On his successor and maintaining momentum

Wagner said that the transition to RICAS – a test modeled after the Massachusetts stalwart standardized exam, MCAS – and the subsequent release of dismal test scores late last year, did not play a role in him deciding to step down. Instead, he said that maintaining momentum with a like-minded administrator would be of the utmost importance to establishing real fruit from the seeds he has sewn.

“It’s like any healthy organization,” he said. “Every leader should identify their successor.”

His planned successor (pending approval from the Rhode Island Board of Education), Angelica Infante-Green, is also a product of the New York public education sector, where she is currently a deputy commissioner for the state’s department of education. She was also in the final running for the head Commissioner job in Massachusetts. Wagner had nothing but praise for Infante-Green, and denied any role in getting her onto Governor Raimondo’s radar.

“She got on the radar on her own and totally earned it,” he said. “I think she’s the perfect person to step in.”

Wagner said any leader has “blind spots,” and that Infante-Green – as a Latina woman, daughter of immigrants and mother to a child with autism – will be able to provide perspective he could never offer.

“She’s one of six female leaders of color in this job, and there’s only 50 of these jobs in the nation,” he said, and added that she could be especially helpful in advancing the goal of closing the opportunity gap, which especially impacts students of lower income and students of color.

“We created a lot more opportunities, and she is going to help make sure that those opportunities are really equitably distributed,” he said.

More than the opportunity, quality and achievement gaps that Wagner highlighted in an op-ed he wrote for the Providence Journal last week, Wagner said that a real threat to positive change in Rhode Island stems from what he calls the “belief gap,” meaning that teachers in the state must start believing in the capabilities of their students more.

“We are dramatically under-challenging our kids all across the state,” he said. “There’re very few classrooms that I’ve walked into where I felt kids were really being challenged, where I felt the kids were working harder than the adults.”

Wagner said that this mentality has to be challenged from the roots, starting with how teachers are prepared during their postsecondary education – an initiative he has especially promoted recently at the state’s major teacher preparation institute, Rhode Island College. But more so, Wagner said that the belief gap has to be closed by teachers themselves, and can’t be mandated to change.

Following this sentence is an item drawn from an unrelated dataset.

Simulation summary

1. 4H-carborundum [P63mc], copper dopant on a carbon site (Cu_C), 4H polytype, quasi-cubic (k) C site, neutral, 3 unpaired electrons: r²SCAN + T-matrix (remark: not checked against measurements; leaves out scattering by the defect's spin or reorientation) resonant phonon-scattering frequency 4.2 THz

“I think at some level, I can’t preach this,” he said. “You just need to have teachers to do things differently and then be amazed at what kids can do.”

For the time being, it appears the strategy Wagner has created for education in Rhode Island will be given time to germinate. There is a bill currently working through the Rhode Island House that would enshrine the RICAS test and curriculum standards he imposed for the next 10 years, and would also continue to mandate ongoing professional development for teachers. He feels it is a good sign that the will for improvement has “saturated” to a point where more people are beginning to collaborate.

Overall, Wagner said that he is happy with how he is leaving the public education sector in Rhode Island, and is pleased to be giving up the position voluntarily, rather than how some other famous Rhode Island public figures have had to relinquish their power.

“What I’m most proud of is my exit. People tend to hold onto power until the very last moment when it’s grabbed away from you or you exit in disgrace or intrigue or what not. That’s the opposite of what we need,” he said. “In my view we need more reluctant leaders – people who step up because they think they can add value out of a sense of duty or obligation, whatever it may be.”